Implement the backward gradient pass for the exponentiated square:

[5]:
def d_parameters(d_exponentiated_square, parameters):
    """ Backward gradient of exponentiated square w.r.t. the parameters """
    lengthscale = np.exp(parameters[0])
    magnitude = np.exp(parameters[1])
    K = magnitude**2 * np.exp(-D/lengthscale)
    return [
        np.sum(d_exponentiated_square * K * D / lengthscale),
        np.sum(d_exponentiated_square * K * 2)
    ]

BayesPy uses precision matrix instead of covariance matrix for the Gaussian variables, thus we need to implement the matrix inversion and its gradient:

[6]:
def inverse(K):
    return np.linalg.inv(K)


def d_covariance(d_inverse, K):
    """ Backward gradient of inverse w.r.t. the covariance matrix """
    invK = np.linalg.inv(K)
    return -np.dot(invK, np.dot(d_inverse, invK))

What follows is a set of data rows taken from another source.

DFT results

r2SCAN+rVV10 predicts that amorphous ZnInGaOx (Zn:In:Ga = 43:30:27) (remark: a learned potential made the glass; this method failed its lab check; its conductivities tend to be low) has a Allen-Feldman thermal conductivity (100 K) of 0.465 W/(m K), a Allen-Feldman thermal conductivity (150 K) of 0.602 W/(m K), a Allen-Feldman thermal conductivity (200 K) of 0.693 W/(m K), a Allen-Feldman thermal conductivity (250 K) of 0.754 W/(m K), a Allen-Feldman thermal conductivity (400 K) of 0.846 W/(m K) and a Allen-Feldman thermal conductivity (500 K) of 0.873 W/(m K).

r2SCAN+rVV10 predicts that amorphous Al56Ti29Sc15 oxide (remark: a learned potential made the glass; this method failed its lab check; its conductivities tend to be low) has a Allen-Feldman thermal conductivity (600 K) of 1.61 W/(m K).

r2SCAN+rVV10 gives non-crystalline ZnO-Ga2O3-HfO2 (molar ratio 65.4:23.5:11.1) (remark: a learned potential made the glass; this method failed its lab check; its conductivities tend to be low) a Allen-Feldman thermal conductivity (100 K) of 0.455 W/(m K), a Allen-Feldman thermal conductivity (150 K) of 0.590 W/(m K), a Allen-Feldman thermal conductivity (200 K) of 0.681 W/(m K), a Allen-Feldman thermal conductivity (250 K) of 0.743 W/(m K), a Allen-Feldman thermal conductivity (400 K) of 0.839 W/(m K) and a Allen-Feldman thermal conductivity (500 K) of 0.868 W/(m K).

r2SCAN+rVV10 predicts that amorphous Se0.49Ge0.23Sb0.22In0.06 (remark: a learned potential made the glass; this method failed its lab check; its conductivities tend to be low) has a Allen-Feldman thermal conductivity (600 K) of 0.175 W/(m K).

Calculated properties

Formula, Symmetry, Method, Result
ScCu9Sn2, R-3m, r²SCAN, interband ε2 (3 eV) 11; interband ε2 (5 eV) 7.2
LaPtCu4, "P-6m2, hexagonal", r²SCAN, interband ε2 (0.5 eV) 128; interband ε2 (0.75 eV) 92; interband ε2 (1 eV) 41; interband ε2 (1.25 eV) 21; interband ε2 (1.5 eV) 16; interband ε2 (2 eV) 13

Task: estimate the PBE result for LiFe6Ge4 (R-3m).
Answer: unit-cell parameter a 5.015 Å and lattice parameter c 19.65 Å
When it is measured, a = 5.052, c = 19.675 Å (powder X-ray diffraction).

Task: estimate the PBE result for Er4Co3Ga16 (P4/mmm).
Answer: unit-cell parameter a 6.006 Å and lattice parameter c 11.06 Å

Task: estimate the PBE result for orthorhombic GePt.
Answer: unit-cell parameter a 5.823 Å, b 3.743 Å, lattice parameter c 6.181 Å, density ρ 13.20 g/cm³, mean NN distance 2.510 Å and distance from platinum to the closest atom in its first coordination shell 2.510 Å
When GePt (Pnma) is measured, a = 5.719, b = 3.697, c = 6.084 Å (diffraction, on the paper's own axes).

Task: estimate the LDA result for Li2SnMoO6 (R-3) (-4.5% biaxial strain in the (0001) plane).
Answer: unit-cell parameter a 4.814 Å, lattice parameter c 14.44 Å, density ρ 5.581 g/cm³, mean NN distance 1.876 Å, distance from oxygen to the closest atom in its first coordination shell 1.855 Å and longest O–X distance (X = first-shell neighbor) 2.031 Å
Calculated properties

[DFT (r2SCAN)] cubic Ag3PO4, (211) surface plane: specific surface energy = 0.56 J/m^2
[DFT (r2SCAN)] Zn4CuPt3 (I4/mmm), (114) surface plane: workfunction = 4.92 eV
[DFT (r2SCAN)] rock-salt LiCl (Fm-3m): formation enthalpy = -2.07 eV/atom [experiment: formation enthalpy -97.7 kcal/mol (single crystal, 298 K)]
[DFT (r2SCAN)] CrAl3 (I4/mmm): current spin polarization (I_maj − I_min)/(I_maj + I_min) = 0.00 %, minimum plasma frequency over all directions = 3.18 eV, largest principal value of the plasma frequency tensor = 4.85 eV, resistivity–mean free path product = 17.2 10⁻¹⁶ Ω m², ρλ figure of merit along the optimum axis = 14.1 10⁻¹⁶ Ω m², resistivity × electron MFP, worst axis = 30.1 10⁻¹⁶ Ω m²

DFT results

* Ca4Pt2Pd (R-3m): DFT-PBEsol (remark: without LO-TO splitting) highest optical phonon frequency at Γ 229 cm-1
* Mn2Co4Ga2C (I4/mmm): DFT-PBEsol (remark: without LO-TO splitting) highest optical phonon frequency at Γ 679 cm-1
* YS2 (C2/m): DFT-PBEsol (remark: without LO-TO splitting) highest optical phonon frequency at Γ 501 cm-1
* Hf6Fe5Ni (Immm): DFT-r2SCAN (remark: without LO-TO splitting) highest optical phonon frequency at Γ 240 cm-1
Simulation summary

RbZr₂OTe₂ (P4/mmm); DFT (PBEsol); formation enthalpy: -1.58 eV per atom
IrS2 (P-1), (001) surface; r2SCAN meta-GGA; surface formation energy: 0.05 J/m2
BeCd₇SnSi₇As₁₂P₄ (P1); B3LYP; calculated band gap Eg: 1.68 eV
BaLuAgTe₃ (Cmcm); HSE06 hybrid DFT; calculated direct band gap: 1.67 eV
GdCrAs₃₀Te₁₆Se₃₂ (Cm); r²SCAN+rVV10; mass per unit volume: 5.61 g/cc; E_compound − E_competing phases: 18 meV/atom; cohesive energy: 2.99 eV per atom
Th₆Pt₄Sn₃ (I4/mcm); r2SCAN meta-GGA; incompressibility: 88 GPa
Ag3BiS3 (R3c), (0001) surface; r2SCAN meta-GGA; surface formation energy: 0.38 J/m2
ZnInGa₂As₃Te (Cmc2₁); r2SCAN meta-GGA; formation enthalpy: -0.41 eV per atom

Create a maximum likelihood node for the covariance hyperparameters. Because the maximum likelihood estimation assumes unbounded variables, the node represents the parameters in log-scale:

[7]:
import bayespy as bp
parameters = bp.nodes.MaximumLikelihood(np.log([1, 1]))

Create nodes that use our defined functions to compute the precision matrix from the parameters. Function takes the actual function as the first argument and then a 2-tuple for each input argument of the function. The first tuple elements are the input nodes and the second tuple elements are the corresponding gradient pass functions:

[8]:
Covariance = bp.nodes.Function(
    exponentiated_square,
    (parameters, d_parameters)
)
Lambda = bp.nodes.Function(
    inverse,
    (Covariance, d_covariance)
)

Create a noiseless latent Gaussian process node:

..
[9]:
latent = bp.nodes.Gaussian(np.zeros(N), Lambda)

Observation noise precision:

[10]:
tau = bp.nodes.Gamma(1e-3, 1e-3)

Node for the observations:

[11]:
Y = bp.nodes.GaussianARD(latent, tau)

Draw a sample from our model and use it as a data:

[12]:
K = exponentiated_square(np.log([0.3, 5]))
data = bp.nodes.Gaussian(np.zeros(N), np.linalg.inv(K + 0.1**2*np.identity(N))).random()
Y.observe(data)

Construct inference engine:

[13]:
Q = bp.inference.VB(Y, latent, tau, parameters)

Use gradient based optimization to learn the parameters. We collapse latent and tau so that the learning is more efficient because the coupling between latent and parameters is quite strong.

[14]:
Q.optimize(parameters, collapsed=[latent, tau], maxiter=100, verbose=False)

Show the learned parameters:

[15]:
print("Learned GP parameters:", np.exp(parameters.get_moments()[0]))
print("Learned noise std:", tau.get_moments()[0] ** (-0.5))
Learned GP parameters: [ 0.30084829  4.45445759]
Learned noise std: 0.0995395893709

Simple plot of a posterior sample of the latent function values:

[16]:
%matplotlib inline
plt.plot(X[:,0], latent.random(), 'k.');
../_images/examples_maximum_likelihood_32_0.png